Smooth talking author Burke Ryan is promoting his new self-help tome, A-Okay, and doing such a good job he's on the verge of a multimedia deal that could see him become a fully-fledged brand.
But despite his novel approaches to self-improvement and forgiveness, Burke is a man racked with guilt and pain having lost his wife in a car crash three years earlier.
Back in Seattle, the city where his wife died, Burke hasn't so much as looked at another woman since - until he bumps (literally) into Eloise (Jennifer Aniston), the florist whose arrangements adorn the hotel he's residing in.
The pair begin something of a romance, as she attempts to get beneath the surface of a man who apparently has it all, while he struggles to deal with the success that could only have happened off the back of his wife's death.
Dressed up as a rom-com, and with Aniston playing a role that even that genre would require to be rather more developed, Love Happens misses a rather simple trick by not delving further into Burke's issues.
Instead, Burke's pain is merely a back drop to a budding romance, rather than the other way around.
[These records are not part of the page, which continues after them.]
First-principles data

With a collision-limit estimate on ωB97M-V//PBE0-D3(BJ), we obtain for the gas-phase reaction InMe2I → InMe2 + I (remark: not checked against measurements) a log10 of the upper limit to the high-pressure-limit rate constant (s⁻¹) at 200 °C of -16.4, a log10 of the upper limit to the high-pressure-limit rate constant (s⁻¹) at 300 °C of -10.6 and a log10 of the upper limit to the high-pressure-limit rate constant (s⁻¹) at 400 °C of -6.6.

Calculations on polar orthorhombic (Pca21) HfO2 with Si on 6.25% of the cation sites ((001) film at -3% biaxial strain, one quasi-random Hf30Si2O64 cell) with DFT (LDA) (remark: not checked against measurements) yield a unit-cell parameter a of 5.051 Å, a lattice parameter b of 4.800 Å and a c of 5.093 Å.

Calculations on a Ga atom (neighbours O at 1.86, 1.89, 1.92, 1.97 and 2.05 Å; nearest metal Ga at 2.75 Å; 4.2 Å from the defect) at interstitial H (charge 0; as H on metal; nearest metals Zn at 1.6 Å, Ga at 3.5 Å, Ga at 4.1 Å, Ga at 4.2 Å and In at 4.4 Å) in amorphous InGaZnO4 of low density (4.75 g/cm³) with LAK on r²SCAN geometries (remark: a learned potential made the glass; the isotropic part lacks core polarization; this form is never the stable one in HSE06) yield an a_iso for ⁶⁹Ga of -34.2 MHz, a principal value of A(⁶⁹Ga) with the smallest magnitude of -32.7 MHz, a ⁶⁹Ga hyperfine tensor eigenvalue of second-largest magnitude of -34.7 MHz and a largest-magnitude principal value of the ⁶⁹Ga hyperfine tensor of -35.2 MHz.

Calculations on the aqueous cleavage of the Si-N bond of Si(NH2)3-N(CH3)2 (a cluster model of SiCN) by F⁻ (3 further explicit waters, etchant at 1 mol/L, associative path) with ωB97M-V/SMD//B3LYP-D4 (remark: this method missed its lab check) yield an E_elec(PC) rel. to isolated reactants of -85.5 kJ mol⁻¹.

Calculations on a Zn atom (bonded to 3 O; to 4 O without the defect; 1.75 Å from the defect) at an O vacancy (charge 0; the missing O was bonded to 2 In and 1 Zn; nearest metals In at 1.7 Å, Zn at 1.7 Å, In at 1.8 Å, Zn at 3.4 Å and Zn at 3.5 Å) in amorphous indium zinc oxide with an atomic In:Zn ratio of 1:1 with LAK on r²SCAN geometries (remark: such values missed their lab check; a learned potential made the glass) yield a ⁶⁷Zn NQCC (C_Q) of 31.4 MHz.

Calculations on the reaction [C4H7O2]* + HfCp(NMe2)3 → NMe2* + [C4H7O2]Hf(C5H5)(NMe2)2 (HfCp(NMe2)3 = (cyclopentadienyl)tris(dimethylamido)hafnium) at a full inhibitor layer of butanoic acid (bound by nPrCOOH + OH* → C4H7O2* + H2O; 3.4 per nm²), less one molecule per cell, on a-SiO2 with a surface OH coverage of 4.1 per nm² (1.45 nm² surface unit cell, gas-phase pressure of 10 Pa) with transition-state theory on r²SCAN+rVV10 (remark: not checked against measurements; a higher saddle may lie on the way; an unconfirmed saddle; one patch of a glass that a learned potential made; the slab has a lower form; with estimated vibrations) yield a log10(A / s⁻¹) for the reaction from the adsorbed state at 250 °C of 10.2 and a decadic logarithm of the rate coefficient in s⁻¹ for reaction out of the adsorbed state at 250 °C of -7.1.

Calculations on C at the asymmetric 52.2° grain boundary (3 -4 0)/(2 -11 10) (Σ75) in fcc Cu (lowest-energy configuration found, 4.17 solute atoms/nm²) with r²SCAN + Landauer transport (remark: this method missed its lab check on pure metals' clean boundaries; the solute changed the boundary's structure; a lower structure may exist) yield an added area-specific resistance vs. the undoped boundary of 0.275 fΩ m², a specific resistance (resistance × area) of 0.470 fΩ m², a mean probability of electron backscattering at the interface of 35.5 % and a ballistic Landauer conductance per unit area of 0.7538 ×10¹⁵ S/m².

With DFT-r2SCAN, we obtain for an O atom (bonded to 3 In and 1 Ga; 3.46 Å from the defect) at interstitial H (charge +1; as a hydroxyl; nearest metals In at 2.6 Å, In at 2.7 Å, Zn at 2.7 Å, Zn at 2.8 Å and Zn at 3.0 Å) in a-In–Ga–Zn–O with cation ratio In:Ga:Zn = 2:1:2 (remark: not checked against measurements; a learned potential made the glass; without the cell's charged background, about 0.2 eV higher per unit of positive charge; with the core hole its sign may differ) an initial-state O 1s core-level binding energy shift relative to the O average in the defect-free film of 0.13 eV and an O 1s BE shift (initial state only, same atom, defective minus pristine) of 0.15 eV.

Calculations on the reaction CoF2Cl(g) → CoF2(g) + Cl(g) with ωB97M-V//ωB97X-D3(BJ) (remark: not checked against measurements) yield a ΔE_diss(0 K) of 1.87 eV.

With harmonic transition-state theory on RPBE//rev-vdW-DF2, we obtain for the surface reaction SiF(ads) + H(ads) → HF(ads) + Si(ads) on Si-terminated IrSi(011) (lattice parameters b < a < c) a log10 of the forward reaction rate per site in s⁻¹ at unit coverages and 200 °C of -7.7, a log10 of the forward reaction rate per site in s⁻¹ at unit coverages and 300 °C of -4.1, a log10 of the forward reaction rate per site in s⁻¹ at unit coverages and 400 °C of -1.6 and a log10 of the reverse rate coefficient in s⁻¹ per surface site at 300 °C, for unit coverages of the reacting species of 7.0.

Calculations on ZrBr3 (space group P63/mcm) with rev-vdW-DF2 (remark: has imaginary modes; open d shells are described poorly without a U) yield a minimum Br-Zr distance of 2.700 Å and a minimum Zr-Zr distance of 3.096 Å.

Calculations on aqueous [GeF2(OH)3]⁻ (trigonal bipyramidal, singlet) with B3LYP-D4/C-PCM with no outer waters yield an O-H bond distance (most positive H) of 0.970 Å, an E_ZPE of 118.9 kJ mol⁻¹ and a CN(Ge) of 5.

Calculated properties

With PBEsol, we obtain for CrRh$_{3}$ (Pm-3m, #221) (biaxial ε$_{∥}$ = -1%, (001) plane) a m$_{L}$ (most magnetic element) of -0.002 Bohr magnetons, a strain energy E$_{s}$ of 4.016 meV/atom and an average in-plane stress (tensile positive) of -5.012 GPa. Calculations on TiCrIrZn (F-43m, #216) (-3% strain along [001], no Poisson relaxation) with PBEsol yield a m$_{L}$ (most magnetic element) of 0.042 Bohr magnetons, a strain energy E$_{s}$ of 11.48 meV/atom and an applied uniaxial stress (σ > 0 for tension) of -8.980 GPa. Calculations on TiMnCoGa (F-43m, #216) (biaxial ε$_{∥}$ = -0.8%, (001) plane) with PBEsol yield a m$_{L}$ (most magnetic element) of 0.044 Bohr magnetons, a strain energy E$_{s}$ of 1.493 meV/atom and an average in-plane stress (tensile positive) of -2.395 GPa. Calculations on BaYMn$_{4}$P$_{4}$ (P4/mmm, #123) (3 GPa) with r²SCAN (remark: doubtful) yield a m$_{L}$ (most magnetic element) of 0.023 Bohr magnetons. With r²SCAN, we obtain for YMnFeGe$_{2}$ (I-4m2, #119) (biaxial ε$_{∥}$ = +1.5%, (001) plane) (remark: doubtful) a m$_{L}$ (most magnetic element) of 0.013 Bohr magnetons, a strain energy E$_{s}$ of 4.456 meV/atom and an average in-plane stress (tensile positive) of 2.584 GPa. Calculations on MnFeS2 (P-4m2) with rev-vdW-DF2 (remark: doubtful) yield a m$_{L}$ (most magnetic element) of 0.012 Bohr magnetons. With PBEsol, we obtain for B2 NiMn (biaxial ε$_{∥}$ = -0.5%, (001) plane) a m$_{L}$ (most magnetic element) of 0.011 Bohr magnetons, a strain energy E$_{s}$ of -0.072 meV/atom and an average in-plane stress (tensile positive) of -0.100 GPa. With PBEsol, we obtain for Co2GaGe (Fm-3m) (+2.25% uniaxial strain along [111], other dimensions held) a m$_{L}$ (most magnetic element) of 0.026 Bohr magnetons, a strain energy E$_{s}$ of 4.457 meV/atom and an applied uniaxial stress (σ > 0 for tension) of 5.289 GPa. Calculations on MnCo (Pm-3m, #221) (ε_[001] = +4.5%, uniaxial) with PBEsol yield a m$_{L}$ (most magnetic element) of 0.015 Bohr magnetons, a strain energy E$_{s}$ of 14.02 meV/atom and an applied uniaxial stress (σ > 0 for tension) of 8.797 GPa. With PBEsol, we obtain for Fe3Ge (Pm-3m) a m$_{L}$ (most magnetic element) of 0.054 Bohr magnetons. Calculations on CoCu$_{2}$ (P-3m1, #164) (under biaxial strain of +3% in the (0001) plane, other dimensions fixed) with LDA yield a m$_{L}$ (most magnetic element) of 0.092 Bohr magnetons. Calculations on TiCoPtAl (F-43m, #216) (ε_[001] = -2.4%, uniaxial) with PBEsol yield a m$_{L}$ (most magnetic element) of 0.034 Bohr magnetons, a strain energy E$_{s}$ of 0.902 meV/atom and an applied uniaxial stress (σ > 0 for tension) of -0.973 GPa. Calculations on HfFe$_{4}$Al$_{8}$ (I4/mmm, #139) (10 GPa) with r²SCAN (remark: doubtful) yield a m$_{L}$ (most magnetic element) of 0.044 Bohr magnetons. With r²SCAN, we obtain for Cr$_{3}$Co (Pm-3n, #223) (ε_[001] = +0.8%, uniaxial) (remark: doubtful) a m$_{L}$ (most magnetic element) of 0.063 Bohr magnetons, a strain energy E$_{s}$ of 0.999 meV/atom and an applied uniaxial stress (σ > 0 for tension) of 3.545 GPa. With PBEsol, we obtain for FeNi$_{2}$Ga (P4/mmm, #123) a m$_{L}$ (most magnetic element) of 0.087 Bohr magnetons. With PBEsol, we obtain for Fe2ZnSi (P4/mmm) (+1.5% uniaxial strain along [001]) a m$_{L}$ (most magnetic element) of 0.033 Bohr magnetons, a strain energy E$_{s}$ of 1.185 meV/atom and an applied uniaxial stress (σ > 0 for tension) of 2.340 GPa. Calculations on FeIrPt6 (I4/mmm) with PBEsol (remark: doubtful) yield a m$_{L}$ (most magnetic element) of 0.075 Bohr magnetons. Calculations on triiron aluminide (Fm-3m, #225) (under biaxial strain of +2% in the (111) plane, other dimensions fixed) with LDA yield a m$_{L}$ (most magnetic element) of 0.042 Bohr magnetons, a strain energy E$_{s}$ of 4.130 meV/atom and an average in-plane stress (tensile positive) of 5.490 GPa. With r²SCAN, we obtain for ReFe$_{2}$Si$_{3}$ (Cmmm, #65) (constrained to the MnFe$_{2}$Si$_{3}$ lattice) (remark: doubtful) a m$_{L}$ (most magnetic element) of 0.027 Bohr magnetons. With LDA, we obtain for FePt$_{3}$ (I4/mmm, #139) (biaxial ε$_{∥}$ = -0.75%, (001) plane) a m$_{L}$ (most magnetic element) of 0.091 Bohr magnetons, a strain energy E$_{s}$ of 1.787 meV/atom and an average in-plane stress (tensile positive) of -2.606 GPa. With LDA, we obtain for MnCo$_{2}$PtNi$_{4}$ (P4/mmm, #123) a m$_{L}$ (most magnetic element) of 0.021 Bohr magnetons, a polycrystalline Poisson's ratio ν (Hill average) of 0.287, an isotropic aggregate V$_{P}$ of 5.758 km s⁻¹, a v$_{t}$ (polycrystal) of 3.144 km s⁻¹ and a Debye temperature from elastic constants of 472.3 K. Calculations on HfVCoSi2 (I-4m2) (on the lattice of HfZrCoSi2) with r²SCAN (remark: doubtful) yield a m$_{L}$ (most magnetic element) of -0.059 Bohr magnetons. With PBEsol, we obtain for ordered MnIn$_{0.5}$Ga$_{0.5}$ (P4/mmm, #123) a m$_{L}$ (most magnetic element) of 0.018 Bohr magnetons. Calculations on MnCo$_{2}$Al (Fm-3m, #225) (under biaxial strain of +1.5% in the (001) plane, other dimensions fixed) with LDA yield a m$_{L}$ (most magnetic element) of 0.027 Bohr magnetons.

Pursuing his alcoholism (sponsored by Grey Goose vodka, no less), guilt and hypocrisy would have made for a far more intriguing story than the inevitable will they/ won't they/ yes they will approach that applies to almost any Aniston rom-com.
Eckhart's presence is still strong, the man oozes charisma, while Aniston does her usual shtick with a ridiculously simple character - as if to show some eccentricity or emotional depth, writer/ director Camp has her scrawling obscure words on walls around town, highlighting exactly how little thought has gone into her side of the story.
The pair are abley supported by Martin Sheen, as the moody father-in-law and, in particular, John Carroll Lynch, who plays a father struggling to deal with the loss of his son, and calls time on Burke Ryan's walking-on-coals approach to grief.
It's a movie that suffers because it offers a glimpse at a far more interesting premise, but elects to stick to rom-com tradition. Ultimately, love does happen, and for Aniston fans that'll no doubt suffice. But the rest of us are left wondering, is that all?